DIRECTIONS FOR THIS TASK >> Only the lines below starting at the one that contains "YPtMg [P-62m] |" and ending at the one that contains "WMoO6 [P4mm], -1%" are to be reproduced, exactly and with both ends kept.

── MATERIAL TO PROCESS

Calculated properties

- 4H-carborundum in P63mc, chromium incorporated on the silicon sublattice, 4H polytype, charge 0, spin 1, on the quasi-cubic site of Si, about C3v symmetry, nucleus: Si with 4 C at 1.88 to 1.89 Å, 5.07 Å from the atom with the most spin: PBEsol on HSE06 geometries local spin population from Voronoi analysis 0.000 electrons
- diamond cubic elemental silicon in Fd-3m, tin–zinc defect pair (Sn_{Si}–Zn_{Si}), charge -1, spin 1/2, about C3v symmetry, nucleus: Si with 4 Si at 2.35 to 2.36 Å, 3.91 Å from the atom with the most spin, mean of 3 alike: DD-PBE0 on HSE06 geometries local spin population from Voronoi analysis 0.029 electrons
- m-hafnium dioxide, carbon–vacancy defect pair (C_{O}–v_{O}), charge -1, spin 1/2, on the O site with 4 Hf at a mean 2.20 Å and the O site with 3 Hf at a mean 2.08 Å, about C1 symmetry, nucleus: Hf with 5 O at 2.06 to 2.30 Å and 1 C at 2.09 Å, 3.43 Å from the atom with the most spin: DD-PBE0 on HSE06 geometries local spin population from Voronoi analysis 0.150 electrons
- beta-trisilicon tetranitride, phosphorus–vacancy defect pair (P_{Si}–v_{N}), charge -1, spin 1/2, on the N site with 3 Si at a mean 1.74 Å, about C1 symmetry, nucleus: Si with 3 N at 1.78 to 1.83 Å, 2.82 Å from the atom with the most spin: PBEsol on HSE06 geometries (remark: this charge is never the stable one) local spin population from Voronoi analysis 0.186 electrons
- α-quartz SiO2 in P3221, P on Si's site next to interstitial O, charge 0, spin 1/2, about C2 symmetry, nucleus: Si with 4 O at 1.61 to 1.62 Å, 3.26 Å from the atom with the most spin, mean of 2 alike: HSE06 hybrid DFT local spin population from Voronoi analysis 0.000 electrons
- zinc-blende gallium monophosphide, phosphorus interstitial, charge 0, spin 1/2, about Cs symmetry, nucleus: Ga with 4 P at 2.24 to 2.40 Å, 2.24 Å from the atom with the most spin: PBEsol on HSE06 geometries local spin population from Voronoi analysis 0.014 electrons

────
── MATERIAL TO PROCESS

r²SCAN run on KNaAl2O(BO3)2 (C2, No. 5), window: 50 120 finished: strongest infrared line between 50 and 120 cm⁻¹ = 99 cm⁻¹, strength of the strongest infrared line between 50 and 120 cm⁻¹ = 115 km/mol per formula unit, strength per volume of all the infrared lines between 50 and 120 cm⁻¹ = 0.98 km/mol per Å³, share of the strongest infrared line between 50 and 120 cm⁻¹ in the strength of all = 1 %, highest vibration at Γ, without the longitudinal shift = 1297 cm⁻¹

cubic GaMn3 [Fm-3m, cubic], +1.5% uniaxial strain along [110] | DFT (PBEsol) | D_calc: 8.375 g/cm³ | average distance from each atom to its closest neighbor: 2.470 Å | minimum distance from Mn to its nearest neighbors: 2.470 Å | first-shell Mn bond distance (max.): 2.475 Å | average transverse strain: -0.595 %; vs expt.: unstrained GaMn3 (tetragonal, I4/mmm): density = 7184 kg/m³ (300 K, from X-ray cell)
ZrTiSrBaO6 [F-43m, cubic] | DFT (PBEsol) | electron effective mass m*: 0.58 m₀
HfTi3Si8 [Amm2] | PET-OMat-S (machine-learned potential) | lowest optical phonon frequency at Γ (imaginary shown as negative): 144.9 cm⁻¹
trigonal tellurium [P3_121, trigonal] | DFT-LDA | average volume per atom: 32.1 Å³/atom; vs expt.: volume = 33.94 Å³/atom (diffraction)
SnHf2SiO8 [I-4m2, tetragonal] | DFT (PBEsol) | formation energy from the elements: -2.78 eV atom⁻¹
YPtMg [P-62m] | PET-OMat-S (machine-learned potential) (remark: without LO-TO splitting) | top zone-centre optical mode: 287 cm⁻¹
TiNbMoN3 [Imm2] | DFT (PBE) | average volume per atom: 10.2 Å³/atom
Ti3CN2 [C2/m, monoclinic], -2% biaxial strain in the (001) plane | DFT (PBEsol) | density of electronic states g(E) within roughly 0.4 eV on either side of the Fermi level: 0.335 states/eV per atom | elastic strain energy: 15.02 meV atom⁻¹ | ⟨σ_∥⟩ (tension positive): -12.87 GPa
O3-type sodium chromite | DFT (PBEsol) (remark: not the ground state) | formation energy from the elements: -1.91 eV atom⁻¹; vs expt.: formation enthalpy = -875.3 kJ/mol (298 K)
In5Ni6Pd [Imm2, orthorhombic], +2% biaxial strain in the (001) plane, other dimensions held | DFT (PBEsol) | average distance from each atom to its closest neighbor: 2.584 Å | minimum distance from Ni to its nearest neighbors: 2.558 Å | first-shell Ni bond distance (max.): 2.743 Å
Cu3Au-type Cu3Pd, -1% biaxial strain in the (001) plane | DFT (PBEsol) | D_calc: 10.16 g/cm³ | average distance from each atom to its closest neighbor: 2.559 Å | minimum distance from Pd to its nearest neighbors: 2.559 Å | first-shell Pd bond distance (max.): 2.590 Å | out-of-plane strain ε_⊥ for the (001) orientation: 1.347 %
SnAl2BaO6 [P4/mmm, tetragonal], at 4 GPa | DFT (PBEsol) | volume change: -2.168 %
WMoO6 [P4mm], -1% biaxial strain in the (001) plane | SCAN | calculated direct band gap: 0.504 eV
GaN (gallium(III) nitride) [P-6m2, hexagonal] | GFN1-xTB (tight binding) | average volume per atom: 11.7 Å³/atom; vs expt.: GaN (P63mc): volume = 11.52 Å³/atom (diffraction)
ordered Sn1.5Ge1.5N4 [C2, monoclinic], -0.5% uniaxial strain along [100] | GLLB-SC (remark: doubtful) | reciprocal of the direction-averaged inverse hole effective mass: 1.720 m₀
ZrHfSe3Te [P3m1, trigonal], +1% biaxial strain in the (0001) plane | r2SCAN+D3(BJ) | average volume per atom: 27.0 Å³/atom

────
── MATERIAL TO PROCESS

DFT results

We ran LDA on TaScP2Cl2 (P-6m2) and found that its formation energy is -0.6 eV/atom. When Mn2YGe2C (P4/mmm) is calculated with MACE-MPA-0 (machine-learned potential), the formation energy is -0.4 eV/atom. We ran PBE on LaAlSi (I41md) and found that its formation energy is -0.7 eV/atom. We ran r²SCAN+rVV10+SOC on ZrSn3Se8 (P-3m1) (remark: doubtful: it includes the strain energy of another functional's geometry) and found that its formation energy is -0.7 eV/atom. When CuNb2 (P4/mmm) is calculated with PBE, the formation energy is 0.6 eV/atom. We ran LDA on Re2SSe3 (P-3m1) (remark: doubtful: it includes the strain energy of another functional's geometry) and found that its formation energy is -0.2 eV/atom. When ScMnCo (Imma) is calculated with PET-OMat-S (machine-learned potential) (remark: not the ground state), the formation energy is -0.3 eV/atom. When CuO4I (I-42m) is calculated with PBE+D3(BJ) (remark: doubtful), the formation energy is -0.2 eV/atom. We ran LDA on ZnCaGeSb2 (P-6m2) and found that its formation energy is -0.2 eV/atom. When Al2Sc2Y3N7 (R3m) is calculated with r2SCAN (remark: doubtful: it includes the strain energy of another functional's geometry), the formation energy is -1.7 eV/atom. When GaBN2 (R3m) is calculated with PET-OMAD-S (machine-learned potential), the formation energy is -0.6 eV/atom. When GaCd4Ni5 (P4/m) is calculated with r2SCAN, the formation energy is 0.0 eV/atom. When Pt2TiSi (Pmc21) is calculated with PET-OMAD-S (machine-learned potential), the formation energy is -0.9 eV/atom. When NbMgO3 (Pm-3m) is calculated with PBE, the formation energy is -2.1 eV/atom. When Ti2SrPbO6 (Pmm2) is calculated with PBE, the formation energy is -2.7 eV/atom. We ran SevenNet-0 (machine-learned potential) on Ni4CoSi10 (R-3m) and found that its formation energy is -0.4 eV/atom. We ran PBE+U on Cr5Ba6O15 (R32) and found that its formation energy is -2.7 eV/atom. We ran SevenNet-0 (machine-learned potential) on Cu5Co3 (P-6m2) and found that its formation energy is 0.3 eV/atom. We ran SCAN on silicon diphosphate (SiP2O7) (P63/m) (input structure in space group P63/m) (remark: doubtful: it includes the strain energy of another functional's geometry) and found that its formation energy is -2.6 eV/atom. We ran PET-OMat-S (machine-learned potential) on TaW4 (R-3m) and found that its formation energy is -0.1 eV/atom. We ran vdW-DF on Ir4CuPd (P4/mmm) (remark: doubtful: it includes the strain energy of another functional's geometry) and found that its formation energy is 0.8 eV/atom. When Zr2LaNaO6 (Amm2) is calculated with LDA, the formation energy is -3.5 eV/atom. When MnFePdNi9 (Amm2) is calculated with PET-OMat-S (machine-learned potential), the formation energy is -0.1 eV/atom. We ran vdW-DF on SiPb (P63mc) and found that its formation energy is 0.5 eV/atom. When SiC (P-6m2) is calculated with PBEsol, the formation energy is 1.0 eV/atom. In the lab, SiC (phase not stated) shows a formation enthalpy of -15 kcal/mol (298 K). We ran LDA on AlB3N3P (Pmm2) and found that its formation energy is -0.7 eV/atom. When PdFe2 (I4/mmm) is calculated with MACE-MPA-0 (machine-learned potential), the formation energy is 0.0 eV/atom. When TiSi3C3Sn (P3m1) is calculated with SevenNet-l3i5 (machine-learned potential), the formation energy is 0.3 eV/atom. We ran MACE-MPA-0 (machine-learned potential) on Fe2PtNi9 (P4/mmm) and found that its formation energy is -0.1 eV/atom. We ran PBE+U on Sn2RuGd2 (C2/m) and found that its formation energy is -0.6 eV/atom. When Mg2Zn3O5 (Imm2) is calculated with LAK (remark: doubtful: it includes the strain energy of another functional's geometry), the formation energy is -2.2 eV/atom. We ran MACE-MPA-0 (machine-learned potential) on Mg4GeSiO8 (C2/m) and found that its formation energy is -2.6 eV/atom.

────

OUTPUT >>
YPtMg [P-62m] | PET-OMat-S (machine-learned potential) (remark: without LO-TO splitting) | top zone-centre optical mode: 287 cm⁻¹
TiNbMoN3 [Imm2] | DFT (PBE) | average volume per atom: 10.2 Å³/atom
Ti3CN2 [C2/m, monoclinic], -2% biaxial strain in the (001) plane | DFT (PBEsol) | density of electronic states g(E) within roughly 0.4 eV on either side of the Fermi level: 0.335 states/eV per atom | elastic strain energy: 15.02 meV atom⁻¹ | ⟨σ_∥⟩ (tension positive): -12.87 GPa
O3-type sodium chromite | DFT (PBEsol) (remark: not the ground state) | formation energy from the elements: -1.91 eV atom⁻¹; vs expt.: formation enthalpy = -875.3 kJ/mol (298 K)
In5Ni6Pd [Imm2, orthorhombic], +2% biaxial strain in the (001) plane, other dimensions held | DFT (PBEsol) | average distance from each atom to its closest neighbor: 2.584 Å | minimum distance from Ni to its nearest neighbors: 2.558 Å | first-shell Ni bond distance (max.): 2.743 Å
Cu3Au-type Cu3Pd, -1% biaxial strain in the (001) plane | DFT (PBEsol) | D_calc: 10.16 g/cm³ | average distance from each atom to its closest neighbor: 2.559 Å | minimum distance from Pd to its nearest neighbors: 2.559 Å | first-shell Pd bond distance (max.): 2.590 Å | out-of-plane strain ε_⊥ for the (001) orientation: 1.347 %
SnAl2BaO6 [P4/mmm, tetragonal], at 4 GPa | DFT (PBEsol) | volume change: -2.168 %
WMoO6 [P4mm], -1% biaxial strain in the (001) plane | SCAN | calculated direct band gap: 0.504 eV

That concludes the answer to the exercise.